Culture, clarity and crews: Important workforce considerations

28 January 2026

Today’s workforce evaluates employers differently. They want to see the values reflected in daily culture. Joel Dandrea discusses the labor shortage in the January issue of American Cranes & Transport.

Across construction and specialized transport, the labor shortage is no longer a temporary disruption. And the reality, while uncomfortable, is straightforward: today’s workforce evaluates employers differently than it did even five years ago. People want to know what a company stands for before they consider joining it, and they want to see those values reflected in day-to-day culture.

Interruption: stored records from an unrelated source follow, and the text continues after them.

Calculated results with some random noise added

## ferroelectric orthorhombic HfO2, tungsten in place of one hafnium atom
approximate HSE06 results
+1/0 level relative to the VBM: 3.12 eV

Estimated by a model fitted to DFT

{"compound": "rhombohedral NaHoS2(10-14) on an orthorhombic SiS2(010) substrate", "method": "ML-r²SCAN+rVV10", "ideal work of separation (W_sep) [J m⁻²]": 0.26}
{"compound": "P63/mmc PdTe(0001) on R-3 Mo3Te4(01-12)", "method": "ML-r²SCAN+rVV10", "ideal work of separation (W_sep) [J m⁻²]": 1.06}
{"compound": "Cmcm NbB(010) on Pm-3n Nb3Sn(100)", "method": "ML-r²SCAN+rVV10", "ideal work of separation (W_sep) [J m⁻²]": 4.3}
{"compound": "trigonal Sb2Te(0001) on a cubic PbSe(100) substrate", "method": "ML-r²SCAN+rVV10", "remark": "this method failed a lab check: work of separation", "ideal work of separation (W_sep) [J m⁻²]": 0.32}
{"compound": "P63/mmc Mo2GaC(10-10) on F-43m InAs(110)", "method": "ML-r²SCAN+rVV10", "remark": "this method failed a lab check: work of separation", "ideal work of separation (W_sep) [J m⁻²]": 1.04}
{"compound": "Y(0001) on MoB2(01−12) (rhombohedral MoB2 structure)", "method": "ML-r²SCAN+rVV10", "remark": "this method has passed no lab check, and failed one on pairs that react", "separation work [J m⁻²]": 3.59}
{"compound": "I-4 Ni3P(110) on Pm-3m Sc3InN(100)", "method": "ML-r²SCAN+rVV10", "ideal work of separation (W_sep) [J m⁻²]": 3.05}
{"compound": "Pm-3m CsCl(110) on Fm-3m Mg2Sn(110)", "method": "ML-r²SCAN+rVV10", "ideal work of separation (W_sep) [J m⁻²]": 0.4}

Machine-learning estimates, not calculations

4H-SiC, Ta on the C sublattice in the first coordination shell of a single N interstitial
functional: surrogate HSE06
binding energy, neutral complex from neutral partners: 2.14 eV

polar orthorhombic HfO2, nearest-neighbour pair of N substituting for O and the Sc-on-Hf substitution
functional: ML-predicted HSE06
complex binding energy for total charge +3: 1.38 eV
Machine-learning estimates, not calculations

PtIn₂(111)/SrAg₅(0001) was studied in ML-estimated r²SCAN+rVV10, where its work of separation per unit area equals 1.6 J/m2.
Machine-learning estimates, not calculations

## theta-Al2O3 in C2/m, nearest-neighbour pair of an extra H atom between lattice sites and the Be-on-Al substitution
ML-predicted HSE06 results
remark: shallow levels aren't counted
transition level for +1/0 relative to the VBM: 0.26 eV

These calculated values have been blurred a little, so none is exact.

In approximate HSE06 hybrid DFT, the (+/2+) defect level above the top of the valence band associated with a S dopant on an O site next to a S dopant on an O site (S_O–S_O) in α-quartz SiO2 is about 2.0 eV.
Result for Cl on O's site next to Sc on Zr's site in monoclinic ZrO2 (P21/c), approximate PBE0 level, (0/2+) defect level above the top of the valence band: 0.88 eV.
Evaluating the (−/+) defect level above the top of the valence band for the H interstitial next to an Al dopant on a Ga site (H_i–Al_Ga) in α-GaN with approximate r2SCAN meta-GGA gives about 2.10 eV.
Within the approximate r2SCAN meta-GGA approximation, the (0/+) defect level above the top of the valence band for the F interstitial next to an Al dopant on a Ga site (F_i–Al_Ga) in ZnGaInO4 (P2/m, No. 10, modeled as an ordered alloy) (remark: Al_Ga–F_i(+1) can rearrange into a lower defect; Al_Ga–F_i can rearrange into a lower defect) takes the value -0.27 eV.
Modelling C on B's site next to C on N's site in BN (F-43m) with approximate HSE06 hybrid DFT, one finds that the (0/+) defect level above the top of the valence band is about 0.37 eV.
This section concerns an O-site vacancy next to an Y dopant on a Zr site (V_O–Y_Zr) in zircon-type ZrSiO4, whose (−/+) defect level above the top of the valence band in approximate HSE06 hybrid DFT is 3.57 eV.
Method: approximate HSE06 hybrid DFT; property: (4−/2−) defect level above the top of the valence band; structure: a Mg dopant on a Si site next to a C dopant on a Si site (Mg_Si–C_Si) in β-Si3N4 (remark: some electrons of C_Si–Mg_Si(-4) may be the host's own; C_Si–Mg_Si(-4) may not be converged); value: about 5.14 eV.
For Ca on Zr's site next to Sc on Zr's site in monoclinic ZrO2 (P21/c) (remark: the host may rearrange around Ca_Zr–Sc_Zr(-1)), the (3−/−) defect level above the top of the valence band at the approximate HSE06 hybrid DFT level of theory is 1.54 eV.
Here the (2−/−) defect level above the top of the valence band for Ti on Si's site next to interstitial C in 4H-SiC (P63mc) is given by approximate HSE06 hybrid DFT as 1.94 eV.
For the (0/+) defect level above the top of the valence band of the H interstitial next to a N dopant on an O site (H_i–N_O) in rutile GeO2, approximate PBE0 yields about 0.68 eV.
The (2−/−) defect level above the top of the valence band that approximate r2SCAN meta-GGA assigns to the Li interstitial next to a lattice vacancy (Li_i–V_Ge) in diamond-cubic Ge (Fd-3m, No. 227) (remark: the atom fills the vacancy) is about 0.11 eV.

Surrogate-model predictions

Formula  Theory  Remark  Work of separation per unit area [J/m²]
trigonal ZrS2(0001)/trigonal BaMg2Sb2(0001)  ML-predicted r²SCAN+rVV10  -  0.49
pyrite-type PdAs2(100)/monoclinic Pt6Si5(001)  ML-predicted r²SCAN+rVV10  -  2.14
cubic AcH2(111)/Ruddlesden-Popper Ba2ZrS4(001)  ML-predicted r²SCAN+rVV10  this method failed a lab check: work of separation  0.87
rhombohedral Ba2NF(0001)/cubic AlP(111)B  ML-predicted r²SCAN+rVV10  -  1.57
cubic KZnF3(110)/cubic SrTiO3(110)  ML-predicted r²SCAN+rVV10  -  2.3
L12 VRh3(100)/stannite Cu2CdGeTe4(001)  ML-predicted r²SCAN+rVV10  this method failed a lab check: work of separation  2.85
P4/mmm MnIr(110) on R-3m RbLuS2(0001)  ML-predicted r²SCAN+rVV10  this method failed a lab check: work of separation  0.4
cubic RbCaF3(100)/cubic K2SnCl6(100)  ML-predicted r²SCAN+rVV10  -  0.28
hexagonal La(0001)/rhombohedral RbHoSe2(10-14)  ML-predicted r²SCAN+rVV10  this method failed a lab check: work of separation  1.11
tetragonal Co2B(110)/hexagonal YGa2(11-20)  ML-predicted r²SCAN+rVV10  -  4.03
1T'-MoTe2(001)/rhombohedral MoS2(0001)  ML-predicted r²SCAN+rVV10  this method failed a lab check: work of separation  0.27
Fm-3m CsH(100) on Pnma Sr3SiO(010)  ML-predicted r²SCAN+rVV10  -  0.63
These calculated values have been blurred a little, so none is exact

ferroelectric orthorhombic HfO2, Si on Hf's site next to interstitial O; approximate HSE06 (remark: some electrons of Si_Hf–O_i(-4) may be the host's own); thermodynamic charge transition level (-2/-4) from the valence band: 5.41 eV
corundum (Al2O3), substitutional yttrium on the aluminum sublattice beside a C_Al substitution; approximate HSE06 (remark: C_Al–Y_Al(-3) can rearrange into a lower defect; C_Al–Y_Al(-3) is lower with its parts further apart; C_Al–Y_Al(-3) has rearranged away from the named sites; C_Al–Y_Al(-4) has rearranged away from the named sites; the host may rearrange around C_Al–Y_Al(-4)); ε(-3/-4) − E_V: 6.29 eV
MgO (Fm-3m), vacant Mg site paired with the Mg vacancy; approximate HSE06; location of ε(-2/-3) above the valence band edge: 2.53 eV
hexagonal La2O3, nearest-neighbour pair of Ge at a site normally held by La and the Ge_La substitutional defect; approximate HSE06; transition level above valence band (0/-2): 3.65 eV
Surrogate-model predictions

surrogate r2SCAN+rVV10 predicts that cubic TiIr₃ (100)/oP₁₀-CrB₄ (101) has a work of separation of 5.29 J/m^2. surrogate r2SCAN+rVV10 predicts that bcc Ta (110)/Cu3Au-type PaIr₃ (100) has a work of separation of 5.85 J/m^2. surrogate r2SCAN+rVV10 gives orthorhombic Y₃Ge₅ (010)/bcc V (100) a work of separation of 2.91 J/m^2. surrogate r2SCAN+rVV10 gives MoSi2-type TaNi₂ (001)/tetragonal GeO₂ (101) (remark: this method failed a lab check: work of separation) a work of separation of 2.6 J/m^2. surrogate r2SCAN+rVV10 predicts that monoclinic MoO₂ (101̄)/C40 TaGe₂ (101̄1) has a work of separation of 1.62 J/m^2. surrogate r2SCAN+rVV10 predicts that orthorhombic Ir₃Si₄ (100)/cubic LaMg (100) has a work of separation of 2.9 J/m^2. surrogate r2SCAN+rVV10 predicts that tetragonal TaO₂ (100)/cubic CoGa (110) has a work of separation of 1.24 J/m^2. surrogate r2SCAN+rVV10 gives hexagonal Ho (0001)/α-Pt₂Si (100) a work of separation of 4.08 J/m^2. surrogate r2SCAN+rVV10 predicts that fcc Pb (110)/hexagonal Nb₅N₆ (101̄0) has a work of separation of 1.88 J/m^2. surrogate r2SCAN+rVV10 predicts that tetragonal FePt (001)/orthorhombic CaZrO₃ (001) (remark: this method failed a lab check: work of separation) has a work of separation of 2.03 J/m^2. surrogate r2SCAN+rVV10 gives C15 NdMg₂ (110)/orthorhombic PtGeSe (100) (remark: this method failed a lab check: work of separation) a work of separation of 2.39 J/m^2. surrogate r2SCAN+rVV10 gives Pbcn Mo2C(010) on Pm-3m Fe4N(111) a work of separation of 4.84 J/m^2. surrogate r2SCAN+rVV10 predicts that fluorite-type HgF₂ (110)/cubic ZnSe (100) has a work of separation of 1.3 J/m^2. surrogate r2SCAN+rVV10 predicts that P42/mnm Ti2N(210) on Fm-3m NiSi2(110) has a work of separation of 3.28 J/m^2. surrogate r2SCAN+rVV10 gives hcp Os (101̄0)/cubic TaC (100) a work of separation of 3.85 J/m^2. surrogate r2SCAN+rVV10 predicts that Cr (110) on top of Ta₂O₅ (110) (remark: this method failed a lab check: a work of adhesion's change between two substrates) has a work of separation of 1.61 J/m^2. surrogate r2SCAN+rVV10 predicts that Pm-3m RuAl(100) on F-43m GaSb(110) (remark: this method failed a lab check: work of separation) has a work of separation of 3.7 J/m^2. surrogate r2SCAN+rVV10 gives body-centered tetragonal In (101)/rhombohedral Sb₂Te₃ (0001) (remark: this method failed a lab check: work of separation) a work of separation of 0.46 J/m^2. surrogate r2SCAN+rVV10 predicts that cubic LuRh₂ (100)/cubic MgS (100) (remark: this method failed a lab check: work of separation) has a work of separation of 1.5 J/m^2. surrogate r2SCAN+rVV10 predicts that Fd-3m LuRh2(111) on P-3m1 La2O3(0001) (remark: this method failed a lab check: work of separation) has a work of separation of 1.49 J/m^2. surrogate r2SCAN+rVV10 predicts that trigonal Ge₂As₂Te₅ (0001)/cubic InP (111)A has a work of separation of 0.4 J/m^2. surrogate r2SCAN+rVV10 predicts that NiAl (110) on top of Al-terminated Ti₂AlN (0001) (remark: this method has passed no lab check, and failed one on pairs that react) has a work of separation of 2.98 J/m^2. surrogate r2SCAN+rVV10 predicts that orthorhombic ScSi (001)/columbite MgNb₂O₆ (100) (remark: this method failed a lab check: work of separation) has a work of separation of 1.52 J/m^2. surrogate r2SCAN+rVV10 predicts that cubic V₃Ge (110)/tetragonal PdS (101) (remark: this method failed a lab check: work of separation) has a work of separation of 4.72 J/m^2.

Estimated by a model fitted to DFT

| Compound | Functional | Remark | Work of separation [J/m²] |
|---|---|---|---|
| Co(0001) on ReO3(110) (rhenium trioxide structure) | estimated r2SCAN+rVV10 | this method has passed no lab check, and failed one on pairs that react | 1.49 |
| I-4 Cu2ZnGeTe4(100) on Pnnm FeAs2(101) | estimated r2SCAN+rVV10 | - | 0.95 |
Machine-learning estimates, not calculations

Q: What does surrogate HSE06 give for W at a site normally held by Hf with Hf occupying one O site as its nearest neighbour in monoclinic HfO2 (P21/c) (remark: shallow levels aren't counted)?
A: The E(0/-1) − E_VBM is 4.52 eV.

Task: estimate the ML-estimated HSE06 result for the 1NN complex of the Zn_Hf substitutional defect with a single Be atom replacing Hf in Hf0.5Zr0.5O2 in hafnia's polar orthorhombic form, with Hf and Zr in alternate (001) planes (remark: shallow levels aren't counted).
Answer: thermodynamic charge transition level (-1/-2) from the valence band 1.44 eV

Estimated by a model fitted to DFT

compound  theory  remark  result
rhenium(0001) deposited on Si-ended ruthenium monosilicide (111)  ML-estimated r2SCAN+rVV10  this method has passed no lab check, and failed one on pairs that react  work of separation (WoS) 4.29 J m-2
I-42m NiSi3P4(102) on R-3m B6P(10-11)  ML-estimated r2SCAN+rVV10  -  work of interfacial separation 3.37 J m-2
tantalum hemicarbide (0001) (P$\bar{3}$m1) on lanthanum oxytelluride (103) (I4/mmm)  ML-estimated r2SCAN+rVV10  this method failed a lab check: work of separation  work of interfacial separation 1.74 J m-2
Pd$_3$Sn(110) (Pm$\bar{3}$m) on strontium hafnate (001) (Pnma)  ML-estimated r2SCAN+rVV10  this method failed a lab check: work of separation  work of interfacial separation 1.47 J m-2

Surrogate-model predictions

crystal & theory & remark & work of separation [J/m²] \\
\hline
hexagonal LaZn₅(0001)/MgCu2-type HfMo₂(111) stack & ML-predicted r²SCAN+rVV10 & - & 4.3 \\
Fm-3m Ac(111) on Fd-3m Si(110) & ML-predicted r²SCAN+rVV10 & this method failed a lab check: work of separation & 2.7 \\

"A strong employer identity has moved from a “nice to have” to a competitive necessity. It’s what employees say when no one is listening and how consistently leaders follow through on the commitments they make." - Joel Dandrea, CEO, SC&RA

This shift matters for a sector built on trust and execution. When companies cannot staff projects, deadlines slip and relationships suffer. When new hires arrive without the skills needed for complex work, crews lose time to retraining, rework and onboarding cycles that never quite stabilize. The result is not just operational strain but reputational drag at a moment when the industry can least afford it. Which is why the way companies communicate who they are – and how they support the people who represent them – has become as important as their technical capabilities.

Competitive necessity

A strong employer identity has moved from a “nice to have” to a competitive necessity. It’s what employees say when no one is listening and how consistently leaders follow through on the commitments they make. In construction and transport, where workforces are dispersed across jobsites, depots and dispatch yards, this identity travels fast. People talk. They compare companies. They notice which employers invest in development, provide modern tools, treat crews with respect and create pathways to advance. They also notice when firms overpromise and underdeliver.

For SC&RA members, the path forward begins with clarity. Companies need a simple, honest expression of what they offer their people – whether that’s steady work, technical training, exposure to complex projects or the chance to grow into leadership. When that message aligns with the actual work environment, retention improves. When it doesn’t, turnover accelerates and recruiting costs follow.

Consistency is next. Culture is not a slogan on a hiring page. It’s reinforced one conversation at a time – in how foremen lead crews, how dispatchers communicate with drivers and how managers respond when someone flags a concern. Employees become the most credible ambassadors a company has, but only when their experience matches the story that leadership tells.

The path forward

The other piece to this ongoing puzzle involves landing high-quality employees in the first place. That said, registered apprenticeships continue to stand out as one of the most reliable ways for companies to build and retain a skilled workforce. In a sector where experience matters and training gaps can slow an entire project, the structure these programs provide has become a real advantage. They offer a clear path into the industry for new talent and give employers a way to develop people with consistency.

Statistically, most apprentices stay with their employers long after the program ends, and that stability pays off in productivity, safety and team cohesion.

These programs also help companies modernize their training as new technologies enter the field. With automation, digital tools and advanced equipment becoming more common on jobsites, workers need ways to build new competencies without stepping away from their roles. A registered program allows employers to credit the experience people already have and focus training where it’s needed most. That approach respects both the time and the expertise of existing employees while preparing them for the next phase of the industry.

Building credibility

At the end of the day, the workforce challenge is not simply a hiring problem, it’s a credibility problem. Companies that match their message with their actions – and pair clear culture with structured development – will weather the shortage with stronger teams and steadier output.

For an industry defined by precision and trust, the path forward is clear. Invest in people, communicate honestly and build an environment where skilled workers want to stay.